### What to work on
When you reach the line in the listing below that contains "ScBC in P6₃/mmc", begin returning lines exactly as written, and stop after the line that contains "MnK₄O₃I₂ in P2₁/m". Return no other lines.

----

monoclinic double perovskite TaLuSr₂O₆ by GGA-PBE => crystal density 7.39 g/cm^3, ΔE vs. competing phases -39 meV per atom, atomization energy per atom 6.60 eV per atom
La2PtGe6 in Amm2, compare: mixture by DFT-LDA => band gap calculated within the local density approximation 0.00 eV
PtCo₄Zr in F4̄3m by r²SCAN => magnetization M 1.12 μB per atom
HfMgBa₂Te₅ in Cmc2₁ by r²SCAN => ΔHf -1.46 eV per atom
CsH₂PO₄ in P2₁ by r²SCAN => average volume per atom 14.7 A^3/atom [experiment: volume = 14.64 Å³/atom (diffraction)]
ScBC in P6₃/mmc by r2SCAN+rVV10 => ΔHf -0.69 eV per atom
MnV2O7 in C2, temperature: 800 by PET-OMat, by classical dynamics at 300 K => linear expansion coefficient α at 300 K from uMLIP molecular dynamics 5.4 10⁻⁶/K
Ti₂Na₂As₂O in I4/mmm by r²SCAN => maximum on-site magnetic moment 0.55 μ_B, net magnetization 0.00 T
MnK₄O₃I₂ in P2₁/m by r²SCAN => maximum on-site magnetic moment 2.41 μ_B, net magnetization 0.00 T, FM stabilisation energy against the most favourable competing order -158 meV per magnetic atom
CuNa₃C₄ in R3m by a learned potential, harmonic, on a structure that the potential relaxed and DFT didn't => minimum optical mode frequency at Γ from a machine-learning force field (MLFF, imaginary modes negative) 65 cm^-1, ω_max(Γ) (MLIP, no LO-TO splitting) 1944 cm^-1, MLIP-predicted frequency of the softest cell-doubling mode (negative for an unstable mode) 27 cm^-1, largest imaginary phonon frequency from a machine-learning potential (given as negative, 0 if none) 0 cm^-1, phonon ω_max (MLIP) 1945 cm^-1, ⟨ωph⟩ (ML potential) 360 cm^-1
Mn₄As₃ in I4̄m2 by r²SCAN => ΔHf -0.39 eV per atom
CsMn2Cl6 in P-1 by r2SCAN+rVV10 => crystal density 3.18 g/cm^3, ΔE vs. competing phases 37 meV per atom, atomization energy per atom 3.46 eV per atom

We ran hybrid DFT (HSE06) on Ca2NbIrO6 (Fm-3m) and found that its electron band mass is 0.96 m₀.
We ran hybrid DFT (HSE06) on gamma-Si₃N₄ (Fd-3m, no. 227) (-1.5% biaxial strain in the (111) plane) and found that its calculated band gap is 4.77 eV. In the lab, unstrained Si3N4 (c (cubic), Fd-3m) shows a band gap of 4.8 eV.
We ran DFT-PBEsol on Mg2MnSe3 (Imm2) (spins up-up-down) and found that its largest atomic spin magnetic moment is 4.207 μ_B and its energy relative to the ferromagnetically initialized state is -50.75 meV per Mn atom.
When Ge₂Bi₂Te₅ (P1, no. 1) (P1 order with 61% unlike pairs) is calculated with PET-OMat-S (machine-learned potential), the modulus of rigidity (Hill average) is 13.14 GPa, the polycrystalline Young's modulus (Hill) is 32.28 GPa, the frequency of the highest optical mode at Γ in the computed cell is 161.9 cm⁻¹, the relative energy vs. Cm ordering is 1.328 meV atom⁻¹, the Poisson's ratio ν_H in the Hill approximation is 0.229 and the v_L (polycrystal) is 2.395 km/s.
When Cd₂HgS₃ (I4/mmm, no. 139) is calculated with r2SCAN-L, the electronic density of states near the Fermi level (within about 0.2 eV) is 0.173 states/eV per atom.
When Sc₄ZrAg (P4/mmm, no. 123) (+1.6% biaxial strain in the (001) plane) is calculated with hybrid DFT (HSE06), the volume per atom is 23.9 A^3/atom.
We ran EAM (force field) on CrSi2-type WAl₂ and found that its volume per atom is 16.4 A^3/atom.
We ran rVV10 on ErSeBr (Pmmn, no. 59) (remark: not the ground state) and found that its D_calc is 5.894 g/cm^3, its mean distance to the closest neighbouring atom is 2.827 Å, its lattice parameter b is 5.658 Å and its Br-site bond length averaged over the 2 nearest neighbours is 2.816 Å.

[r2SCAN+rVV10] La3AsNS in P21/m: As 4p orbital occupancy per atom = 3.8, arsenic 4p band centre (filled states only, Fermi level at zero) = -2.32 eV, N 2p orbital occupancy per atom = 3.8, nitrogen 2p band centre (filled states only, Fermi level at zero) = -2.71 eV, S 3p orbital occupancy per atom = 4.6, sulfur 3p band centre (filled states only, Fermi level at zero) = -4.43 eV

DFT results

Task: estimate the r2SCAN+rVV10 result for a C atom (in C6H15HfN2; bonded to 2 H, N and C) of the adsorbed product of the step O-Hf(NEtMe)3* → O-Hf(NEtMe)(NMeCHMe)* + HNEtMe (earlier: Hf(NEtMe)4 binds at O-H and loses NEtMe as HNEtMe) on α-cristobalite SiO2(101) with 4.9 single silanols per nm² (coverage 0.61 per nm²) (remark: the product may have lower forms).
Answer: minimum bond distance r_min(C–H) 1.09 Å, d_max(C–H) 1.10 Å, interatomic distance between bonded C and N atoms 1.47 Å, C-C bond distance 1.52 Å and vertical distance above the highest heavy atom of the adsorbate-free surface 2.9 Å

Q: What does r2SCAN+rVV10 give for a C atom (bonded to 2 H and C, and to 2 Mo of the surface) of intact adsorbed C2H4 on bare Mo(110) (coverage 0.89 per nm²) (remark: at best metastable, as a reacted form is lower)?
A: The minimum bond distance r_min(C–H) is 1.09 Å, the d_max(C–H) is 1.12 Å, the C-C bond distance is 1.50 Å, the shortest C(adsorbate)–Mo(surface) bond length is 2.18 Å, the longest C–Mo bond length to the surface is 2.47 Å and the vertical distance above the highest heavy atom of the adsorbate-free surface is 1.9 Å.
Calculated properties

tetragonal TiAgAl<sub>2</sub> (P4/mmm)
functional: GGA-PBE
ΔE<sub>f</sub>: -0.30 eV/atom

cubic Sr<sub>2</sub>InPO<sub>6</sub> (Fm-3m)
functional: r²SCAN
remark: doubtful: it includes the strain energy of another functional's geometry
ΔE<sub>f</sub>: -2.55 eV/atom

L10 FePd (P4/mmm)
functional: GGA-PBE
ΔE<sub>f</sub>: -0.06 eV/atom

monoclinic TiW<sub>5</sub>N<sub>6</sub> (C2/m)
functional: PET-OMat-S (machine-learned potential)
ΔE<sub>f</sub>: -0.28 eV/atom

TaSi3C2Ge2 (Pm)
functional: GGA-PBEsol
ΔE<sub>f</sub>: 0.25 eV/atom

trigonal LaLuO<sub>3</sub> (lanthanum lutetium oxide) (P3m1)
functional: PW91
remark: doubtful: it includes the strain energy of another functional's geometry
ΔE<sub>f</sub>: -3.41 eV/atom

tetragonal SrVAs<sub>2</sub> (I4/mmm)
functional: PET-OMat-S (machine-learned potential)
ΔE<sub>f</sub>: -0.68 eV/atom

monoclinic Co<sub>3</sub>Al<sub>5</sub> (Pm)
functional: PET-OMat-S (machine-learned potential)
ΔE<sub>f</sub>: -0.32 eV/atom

----

### Result of the exercise
ScBC in P6₃/mmc by r2SCAN+rVV10 => ΔHf -0.69 eV per atom
MnV2O7 in C2, temperature: 800 by PET-OMat, by classical dynamics at 300 K => linear expansion coefficient α at 300 K from uMLIP molecular dynamics 5.4 10⁻⁶/K
Ti₂Na₂As₂O in I4/mmm by r²SCAN => maximum on-site magnetic moment 0.55 μ_B, net magnetization 0.00 T
MnK₄O₃I₂ in P2₁/m by r²SCAN => maximum on-site magnetic moment 2.41 μ_B, net magnetization 0.00 T, FM stabilisation energy against the most favourable competing order -158 meV per magnetic atom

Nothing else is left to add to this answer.